What needs to be done - Where a line below includes the word "least", copy that line.

Data section -

= Beginning of Section =

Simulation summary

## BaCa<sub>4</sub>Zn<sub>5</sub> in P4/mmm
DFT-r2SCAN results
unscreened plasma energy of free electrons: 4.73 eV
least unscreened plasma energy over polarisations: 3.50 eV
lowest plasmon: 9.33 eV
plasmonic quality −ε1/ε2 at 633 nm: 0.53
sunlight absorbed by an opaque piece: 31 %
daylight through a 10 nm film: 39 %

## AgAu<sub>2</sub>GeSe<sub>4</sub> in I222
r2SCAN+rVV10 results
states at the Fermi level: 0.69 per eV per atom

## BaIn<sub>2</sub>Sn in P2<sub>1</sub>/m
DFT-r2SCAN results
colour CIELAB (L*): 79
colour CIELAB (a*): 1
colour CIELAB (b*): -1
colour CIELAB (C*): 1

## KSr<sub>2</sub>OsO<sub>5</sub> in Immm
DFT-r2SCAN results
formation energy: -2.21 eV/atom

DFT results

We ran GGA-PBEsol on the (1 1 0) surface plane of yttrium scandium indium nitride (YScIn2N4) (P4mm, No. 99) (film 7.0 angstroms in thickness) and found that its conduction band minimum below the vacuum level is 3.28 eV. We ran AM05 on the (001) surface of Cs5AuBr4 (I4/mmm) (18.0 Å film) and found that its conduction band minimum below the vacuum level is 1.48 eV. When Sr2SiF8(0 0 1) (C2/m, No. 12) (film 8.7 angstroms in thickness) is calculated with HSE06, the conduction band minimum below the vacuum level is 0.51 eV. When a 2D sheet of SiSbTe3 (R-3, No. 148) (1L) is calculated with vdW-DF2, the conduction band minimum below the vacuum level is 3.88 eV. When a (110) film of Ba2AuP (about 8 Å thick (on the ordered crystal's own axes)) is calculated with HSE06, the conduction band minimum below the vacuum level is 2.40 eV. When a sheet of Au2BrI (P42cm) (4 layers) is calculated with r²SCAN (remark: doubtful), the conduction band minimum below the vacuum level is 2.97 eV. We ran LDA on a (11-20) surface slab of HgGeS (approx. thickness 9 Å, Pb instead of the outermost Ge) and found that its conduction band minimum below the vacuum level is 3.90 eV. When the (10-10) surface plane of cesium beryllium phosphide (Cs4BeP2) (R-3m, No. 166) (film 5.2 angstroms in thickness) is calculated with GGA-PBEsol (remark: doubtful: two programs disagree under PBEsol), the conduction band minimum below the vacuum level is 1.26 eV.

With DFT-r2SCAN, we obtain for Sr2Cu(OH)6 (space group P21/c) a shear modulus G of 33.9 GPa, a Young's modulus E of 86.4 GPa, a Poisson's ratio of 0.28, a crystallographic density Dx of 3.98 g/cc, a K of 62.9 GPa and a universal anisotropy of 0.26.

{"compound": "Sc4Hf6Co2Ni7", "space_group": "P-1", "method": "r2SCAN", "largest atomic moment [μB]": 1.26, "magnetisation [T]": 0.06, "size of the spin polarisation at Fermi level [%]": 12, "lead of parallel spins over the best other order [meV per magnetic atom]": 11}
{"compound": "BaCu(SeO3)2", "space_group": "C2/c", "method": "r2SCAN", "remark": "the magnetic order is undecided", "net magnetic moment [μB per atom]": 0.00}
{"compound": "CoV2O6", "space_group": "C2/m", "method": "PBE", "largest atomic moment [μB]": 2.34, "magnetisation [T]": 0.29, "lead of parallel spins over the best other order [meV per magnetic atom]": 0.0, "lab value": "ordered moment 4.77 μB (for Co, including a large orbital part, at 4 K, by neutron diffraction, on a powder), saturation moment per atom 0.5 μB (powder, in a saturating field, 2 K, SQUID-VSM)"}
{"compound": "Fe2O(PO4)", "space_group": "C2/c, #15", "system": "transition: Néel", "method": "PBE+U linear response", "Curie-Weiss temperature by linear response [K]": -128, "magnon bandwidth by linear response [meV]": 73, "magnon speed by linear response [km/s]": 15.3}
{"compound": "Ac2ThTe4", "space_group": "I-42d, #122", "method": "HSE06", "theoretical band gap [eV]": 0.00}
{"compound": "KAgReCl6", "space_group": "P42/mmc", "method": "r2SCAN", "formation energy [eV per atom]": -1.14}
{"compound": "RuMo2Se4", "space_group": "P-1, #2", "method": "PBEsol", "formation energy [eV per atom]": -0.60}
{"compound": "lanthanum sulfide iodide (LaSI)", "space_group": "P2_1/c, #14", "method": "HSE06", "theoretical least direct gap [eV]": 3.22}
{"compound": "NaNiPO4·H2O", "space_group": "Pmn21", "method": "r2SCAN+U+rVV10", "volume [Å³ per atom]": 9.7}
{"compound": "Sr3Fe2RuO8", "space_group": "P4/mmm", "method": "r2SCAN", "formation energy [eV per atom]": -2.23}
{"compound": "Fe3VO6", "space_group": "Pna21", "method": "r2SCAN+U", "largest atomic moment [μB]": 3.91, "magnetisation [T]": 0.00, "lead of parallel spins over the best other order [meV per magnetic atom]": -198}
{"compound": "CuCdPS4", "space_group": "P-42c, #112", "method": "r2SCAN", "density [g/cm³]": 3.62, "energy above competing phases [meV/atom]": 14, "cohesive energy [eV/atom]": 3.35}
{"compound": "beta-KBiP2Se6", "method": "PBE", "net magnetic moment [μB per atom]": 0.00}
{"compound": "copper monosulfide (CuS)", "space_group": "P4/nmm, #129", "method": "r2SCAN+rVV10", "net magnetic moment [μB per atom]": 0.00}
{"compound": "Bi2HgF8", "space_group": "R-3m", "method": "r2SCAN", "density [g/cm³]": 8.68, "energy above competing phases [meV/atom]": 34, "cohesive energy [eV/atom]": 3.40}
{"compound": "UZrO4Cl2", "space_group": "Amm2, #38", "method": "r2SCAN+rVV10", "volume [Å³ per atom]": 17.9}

= End of Section =
= Beginning of Section =

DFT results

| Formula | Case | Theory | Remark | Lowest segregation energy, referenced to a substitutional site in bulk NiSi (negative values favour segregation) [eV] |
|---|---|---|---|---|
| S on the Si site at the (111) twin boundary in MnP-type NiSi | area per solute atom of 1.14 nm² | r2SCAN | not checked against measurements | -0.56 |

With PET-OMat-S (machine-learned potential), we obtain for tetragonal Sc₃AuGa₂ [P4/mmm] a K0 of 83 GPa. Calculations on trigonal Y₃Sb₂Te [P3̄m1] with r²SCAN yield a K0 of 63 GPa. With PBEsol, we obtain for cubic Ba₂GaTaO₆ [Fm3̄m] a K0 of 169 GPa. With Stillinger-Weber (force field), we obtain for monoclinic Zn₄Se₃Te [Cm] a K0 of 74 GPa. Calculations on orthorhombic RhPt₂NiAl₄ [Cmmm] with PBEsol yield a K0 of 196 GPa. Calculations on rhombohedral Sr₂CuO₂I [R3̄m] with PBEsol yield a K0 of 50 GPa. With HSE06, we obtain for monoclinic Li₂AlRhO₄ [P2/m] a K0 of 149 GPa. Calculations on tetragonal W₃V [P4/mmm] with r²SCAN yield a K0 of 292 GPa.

= End of Section =

Your response -
least unscreened plasma energy over polarisations: 3.50 eV
{"compound": "lanthanum sulfide iodide (LaSI)", "space_group": "P2_1/c, #14", "method": "HSE06", "theoretical least direct gap [eV]": 3.22}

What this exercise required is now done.